Obtaining TensorIterator/Loop Operations using Model Optimizer¶

ONNX and frameworks supported via ONNX format: LSTM, RNN, GRU original layers are converted to the GRU/RNN/LSTM Sequence operations. ONNX Loop layer is converted to the OpenVINO Loop operation.

TensorFlow: BlockLSTM is converted to a TensorIterator operation. TensorIterator body contains LSTM Cell operation. Modifications such as Peepholes and InputForget are not supported. The While layer is converted to a TensorIterator. TensorIterator body can contain any supported operations. However, dynamic cases where the count of iterations cannot be calculated during shape inference (Model Optimizer conversion) are not supported.

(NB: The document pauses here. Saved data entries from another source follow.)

Simulation summary

compound, symmetry, case, measured, theory, remark, result
Hf3NbCN2, No. 44, -, -, DFT (PBEsol), -, average DOS within approximately ±0.2 eV of the Fermi level 0.444 states/eV per atom; G_H 122.5 GPa; Hill Young's modulus E_H 314.4 GPa; ν (Hill average) 0.283; polycrystalline P-wave velocity 5.753 km/s; transverse acoustic velocity v_T in polycrystalline form 3.164 km/s
MgV2HfO6, No. 146, "neutral vanadium vacancy (Vac_V) (site 1 of 2), 40-atom cell, from the pure elements", -, r2SCAN meta-GGA, -, E_form 3.0 eV
VW8, I4/mmm, -, -, HISS, -, computed bandgap energy 0.0 eV
Ga2AlN3, No. 115, "neutral gallium vacancy (V_Ga) (site 1 of 3), 48-atom cell, from the pure elements", -, r2SCAN meta-GGA, "doubtful: the cell, or its vacuum, may be too small for this result", E_form 7.1 eV
Ti8CN4, No. 115, "tin substituting for titanium (Sn_Ti) (site 1 of 4), 1 in 16", -, DFT (PBEsol), -, average DOS within approximately ±0.4 eV of the Fermi level 0.556 states/eV per atom
BaLaTe2, No. 160, "calcium substituting for barium (Ca_Ba), 1 in 7", -, r2SCAN meta-GGA, -, average DOS within approximately ±0.4 eV of the Fermi level 0.520 states/eV per atom
AlB4P3As2, No. 160, "neutral aluminum on the boron site (Al_B) (site 4 of 4), 70-atom cell, from the pure elements", -, r2SCAN+D4, -, E_form -0.2 eV
Mn3Al3Si2Ge, No. 42, -, -, DFT (PBEsol), -, formation enthalpy -0.4 eV per atom
ordered Rb2Se0.5Te0.5, No. 166, -, -, PBEsol+D3(BJ), -, computed widest band gap in the vicinity of the Fermi level 1.815 eV; computed energy gap between occupied and unoccupied states 1.815 eV
Ti2IrRh9, No. 123, "neutral rhodium vacancy (V_Rh) (site 2 of 4), 48-atom cell", -, DFT (PBEsol), -, average DOS within approximately ±0.4 eV of the Fermi level 0.951 states/eV per atom
LaBiO2Te, P21/m, -, -, DFT (PBEsol), -, atomic volume 23 Å³ per atom
RuSn2, No. 140, "(100) surface, 6.4 Å film", -, HSE06 hybrid DFT, -, vacuum work function 3.9 eV
ordered Zr0.5Ti0.5O2, No. 109, "(110) surface, 7.1 Å film", "bulk Zr0.5Ti0.5O2 (alloy, Pbcn): band gap 3.65 eV (diffuse reflectance at room temperature)", DFT (PBEsol), -, computed bandgap energy 2.6 eV
IrCo2NiGa4, No. 166, "(10-10) surface, 3.6 Å film", -, r2SCAN meta-GGA, -, net magnetic moment μ 0.5 μB per atom
SrNiCuSi, No. 160, "(11-20) surface, 6.1 Å film", -, HSE06 hybrid DFT, -, average DOS within approximately ±0.2 eV of the Fermi level 0.522 states/eV per atom
Ti4Co7Ge3Si3, R3m, "Au substituting for Co (12-fold site), 1 in 14", -, r2SCAN meta-GGA, -, average DOS within approximately ±0.4 eV of the Fermi level 0.807 states/eV per atom
Zn4SSe2Te, No. 38, "neutral zinc vacancy (V_Zn) (next to 2 S and 2 Se), 32-atom cell, from the pure elements", -, HSE06 hybrid DFT, doubtful: it includes the strain energy of another functional's geometry, E_form 3.8 eV
Ca2RuIr3Si4, No. 115, "yttrium substituting for calcium (Y_Ca), 1 in 8", -, vdW-DF-C09, -, average DOS within approximately ±0.4 eV of the Fermi level 0.462 states/eV per atom
In5GaSb6, C2, "(100) surface, 6.8 Å film", -, PBEsol+D3(BJ), doubtful: it includes the strain energy of another functional's geometry, E_surf 0.7 J/m^2
Li2TlCl3, No. 71, "(010) surface, 5.1 Å film", -, r2SCAN meta-GGA, -, E_surf 0.1 J/m^2
Mg3Zn2In, No. 123, "(110) surface, 4.6 Å film", -, PBEsol+D3, doubtful: it includes the strain energy of another functional's geometry, E_surf 1.1 J/m^2
W2MoVTe8, No. 25, "gallium substituting for tungsten (Ga_W) (site 1 of 2), 1 in 4", -, r2SCAN+rVV10, -, average DOS within approximately ±0.4 eV of the Fermi level 0.252 states/eV per atom; degree of spin polarisation around E_F -0.56 %; total magnetization of the cell 2.62 μ_B; maximum spin magnetic moment on a single atom 1.564 μ_B
Au8In, No. 12, -, -, r2SCAN meta-GGA, -, B_0 142 GPa
RuNi4Si10, No. 12, "cobalt substituting for nickel (Co_Ni) (site 2 of 2), 1 in 12", -, HSE06 hybrid DFT, -, average DOS within approximately ±0.4 eV of the Fermi level 0.171 states/eV per atom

TensorFlow2: While layer is converted to a Loop operation. The Loop body can contain any supported operations.

Creating a Model via OpenVINO API¶

The main approach to obtaining stateful OpenVINO IR models is converting from other frameworks. Nonetheless, it is possible to create a model from scratch. Check how to do so in the Build OpenVINO Model section.

Here is also an example of how ov::SinkVector is used to create ov::Model. For a model with states, except inputs and outputs, Assign nodes should also point to Model to avoid deleting it during graph transformations. You can do it with the constructor, as in the example, or with the add_sinks(const SinkVector& sinks) method. Also, you can delete a sink from ov::Model after deleting the node from the graph with the delete_sink() method.

C++

    // ...

    auto input = std::make_shared<ov::opset8::Parameter>(ov::element::f32, ov::Shape{1, 1});
    auto init_const = ov::opset8::Constant::create(ov::element::f32, ov::Shape{1, 1}, {0});

    // The ReadValue/Assign operations must be used in pairs in the network.
    // For each such a pair, its own variable object must be created.
    const std::string variable_name("variable0");
    ov::op::util::VariableInfo var_info = {init_const->get_shape(),
                                           init_const->get_element_type(),
                                           variable_name};
    auto variable = std::make_shared<ov::op::util::Variable>(var_info);

    // Creating ov::Model
    auto read = std::make_shared<ov::opset8::ReadValue>(init_const, variable);
    auto add = std::make_shared<ov::opset8::Add>(input, read);
    auto save = std::make_shared<ov::opset8::Assign>(add, variable);
    auto result = std::make_shared<ov::opset8::Result>(add);

    auto model = std::make_shared<ov::Model>(ov::ResultVector({result}),
                                             ov::SinkVector({save}),
                                             ov::ParameterVector({input}));